- EXERCISE DETAILS -
Only one span of the listing below should come back. It runs from the line with "0.84 eV & - \\" through the line with "B2 CoAl & Pm-3m", and each of its lines must be reproduced exactly.

--- START ---

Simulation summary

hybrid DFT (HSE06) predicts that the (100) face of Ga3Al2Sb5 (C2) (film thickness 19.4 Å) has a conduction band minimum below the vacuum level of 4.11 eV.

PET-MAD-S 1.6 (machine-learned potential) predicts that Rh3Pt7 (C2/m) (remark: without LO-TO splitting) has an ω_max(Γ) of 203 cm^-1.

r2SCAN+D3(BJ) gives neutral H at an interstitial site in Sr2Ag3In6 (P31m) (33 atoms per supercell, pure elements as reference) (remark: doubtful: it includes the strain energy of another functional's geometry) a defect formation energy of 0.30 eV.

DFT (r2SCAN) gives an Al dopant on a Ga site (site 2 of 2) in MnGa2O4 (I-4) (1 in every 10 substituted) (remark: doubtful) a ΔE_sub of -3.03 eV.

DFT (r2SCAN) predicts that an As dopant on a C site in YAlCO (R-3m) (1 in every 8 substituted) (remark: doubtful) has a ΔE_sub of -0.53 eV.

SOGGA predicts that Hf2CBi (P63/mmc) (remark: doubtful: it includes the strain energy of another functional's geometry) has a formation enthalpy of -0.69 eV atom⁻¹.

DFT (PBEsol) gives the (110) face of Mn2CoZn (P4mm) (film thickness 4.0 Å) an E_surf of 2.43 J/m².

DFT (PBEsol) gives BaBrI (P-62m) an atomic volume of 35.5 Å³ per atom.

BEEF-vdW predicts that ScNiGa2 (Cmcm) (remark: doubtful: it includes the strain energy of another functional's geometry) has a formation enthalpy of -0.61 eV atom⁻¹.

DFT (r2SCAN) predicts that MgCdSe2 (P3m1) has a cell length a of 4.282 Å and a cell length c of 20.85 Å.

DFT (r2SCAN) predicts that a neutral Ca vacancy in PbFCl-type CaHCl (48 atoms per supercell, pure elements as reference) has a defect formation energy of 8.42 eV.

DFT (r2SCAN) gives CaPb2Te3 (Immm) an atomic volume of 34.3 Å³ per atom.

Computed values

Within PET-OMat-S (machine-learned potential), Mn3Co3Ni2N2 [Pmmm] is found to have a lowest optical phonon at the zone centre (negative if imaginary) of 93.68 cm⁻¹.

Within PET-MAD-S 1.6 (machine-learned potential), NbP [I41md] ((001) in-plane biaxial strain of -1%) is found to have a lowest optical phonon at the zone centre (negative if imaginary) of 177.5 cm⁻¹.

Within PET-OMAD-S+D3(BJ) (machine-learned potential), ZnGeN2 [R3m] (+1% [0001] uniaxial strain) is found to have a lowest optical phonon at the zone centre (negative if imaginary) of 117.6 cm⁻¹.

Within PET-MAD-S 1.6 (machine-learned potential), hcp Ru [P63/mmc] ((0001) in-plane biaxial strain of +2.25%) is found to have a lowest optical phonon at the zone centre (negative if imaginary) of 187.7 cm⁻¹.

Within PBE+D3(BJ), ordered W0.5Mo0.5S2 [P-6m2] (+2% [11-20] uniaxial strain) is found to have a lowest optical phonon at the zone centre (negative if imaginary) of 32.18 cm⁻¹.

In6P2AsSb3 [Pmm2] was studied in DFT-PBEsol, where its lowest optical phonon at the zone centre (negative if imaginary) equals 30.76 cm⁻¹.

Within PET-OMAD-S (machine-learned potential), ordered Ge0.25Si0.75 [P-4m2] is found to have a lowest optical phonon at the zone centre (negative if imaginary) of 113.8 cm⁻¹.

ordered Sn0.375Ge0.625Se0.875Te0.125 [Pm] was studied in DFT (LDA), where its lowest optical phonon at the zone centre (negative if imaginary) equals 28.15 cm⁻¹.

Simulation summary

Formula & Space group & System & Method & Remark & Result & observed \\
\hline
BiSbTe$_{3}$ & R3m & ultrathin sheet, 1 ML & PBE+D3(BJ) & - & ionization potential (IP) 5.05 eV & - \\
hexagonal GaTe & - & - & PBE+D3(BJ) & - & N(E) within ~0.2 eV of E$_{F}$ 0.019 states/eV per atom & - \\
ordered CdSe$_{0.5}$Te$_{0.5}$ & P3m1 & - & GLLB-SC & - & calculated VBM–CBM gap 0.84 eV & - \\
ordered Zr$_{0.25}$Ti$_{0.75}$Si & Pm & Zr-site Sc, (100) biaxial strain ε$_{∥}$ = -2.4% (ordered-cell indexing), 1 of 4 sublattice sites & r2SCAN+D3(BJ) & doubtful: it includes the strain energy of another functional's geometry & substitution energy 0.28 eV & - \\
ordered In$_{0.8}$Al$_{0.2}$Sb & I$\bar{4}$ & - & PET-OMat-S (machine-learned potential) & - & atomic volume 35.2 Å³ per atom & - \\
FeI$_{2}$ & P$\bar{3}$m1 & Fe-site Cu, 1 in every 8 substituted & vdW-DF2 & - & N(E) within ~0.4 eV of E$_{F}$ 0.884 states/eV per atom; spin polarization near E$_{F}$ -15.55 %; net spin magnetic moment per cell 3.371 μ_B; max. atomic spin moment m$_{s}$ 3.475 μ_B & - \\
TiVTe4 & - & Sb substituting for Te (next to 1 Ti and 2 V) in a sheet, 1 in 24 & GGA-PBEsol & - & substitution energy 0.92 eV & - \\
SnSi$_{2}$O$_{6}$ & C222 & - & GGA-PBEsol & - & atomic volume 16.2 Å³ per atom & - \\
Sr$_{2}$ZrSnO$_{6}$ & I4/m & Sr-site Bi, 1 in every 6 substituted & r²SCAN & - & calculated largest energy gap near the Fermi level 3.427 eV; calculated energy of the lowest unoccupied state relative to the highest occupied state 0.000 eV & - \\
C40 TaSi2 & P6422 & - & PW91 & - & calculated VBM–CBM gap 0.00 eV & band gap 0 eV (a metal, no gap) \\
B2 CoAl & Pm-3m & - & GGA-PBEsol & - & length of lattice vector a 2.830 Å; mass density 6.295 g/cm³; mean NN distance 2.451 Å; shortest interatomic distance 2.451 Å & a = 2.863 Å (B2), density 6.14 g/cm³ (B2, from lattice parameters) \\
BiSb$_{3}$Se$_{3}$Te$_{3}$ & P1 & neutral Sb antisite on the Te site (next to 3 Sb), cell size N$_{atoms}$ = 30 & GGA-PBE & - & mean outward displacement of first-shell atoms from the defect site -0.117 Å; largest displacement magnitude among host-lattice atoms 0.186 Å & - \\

--- END ---

- EXERCISE ANSWER -
ordered CdSe$_{0.5}$Te$_{0.5}$ & P3m1 & - & GLLB-SC & - & calculated VBM–CBM gap 0.84 eV & - \\
ordered Zr$_{0.25}$Ti$_{0.75}$Si & Pm & Zr-site Sc, (100) biaxial strain ε$_{∥}$ = -2.4% (ordered-cell indexing), 1 of 4 sublattice sites & r2SCAN+D3(BJ) & doubtful: it includes the strain energy of another functional's geometry & substitution energy 0.28 eV & - \\
ordered In$_{0.8}$Al$_{0.2}$Sb & I$\bar{4}$ & - & PET-OMat-S (machine-learned potential) & - & atomic volume 35.2 Å³ per atom & - \\
FeI$_{2}$ & P$\bar{3}$m1 & Fe-site Cu, 1 in every 8 substituted & vdW-DF2 & - & N(E) within ~0.4 eV of E$_{F}$ 0.884 states/eV per atom; spin polarization near E$_{F}$ -15.55 %; net spin magnetic moment per cell 3.371 μ_B; max. atomic spin moment m$_{s}$ 3.475 μ_B & - \\
TiVTe4 & - & Sb substituting for Te (next to 1 Ti and 2 V) in a sheet, 1 in 24 & GGA-PBEsol & - & substitution energy 0.92 eV & - \\
SnSi$_{2}$O$_{6}$ & C222 & - & GGA-PBEsol & - & atomic volume 16.2 Å³ per atom & - \\
Sr$_{2}$ZrSnO$_{6}$ & I4/m & Sr-site Bi, 1 in every 6 substituted & r²SCAN & - & calculated largest energy gap near the Fermi level 3.427 eV; calculated energy of the lowest unoccupied state relative to the highest occupied state 0.000 eV & - \\
C40 TaSi2 & P6422 & - & PW91 & - & calculated VBM–CBM gap 0.00 eV & band gap 0 eV (a metal, no gap) \\
B2 CoAl & Pm-3m & - & GGA-PBEsol & - & length of lattice vector a 2.830 Å; mass density 6.295 g/cm³; mean NN distance 2.451 Å; shortest interatomic distance 2.451 Å & a = 2.863 Å (B2), density 6.14 g/cm³ (B2, from lattice parameters) \\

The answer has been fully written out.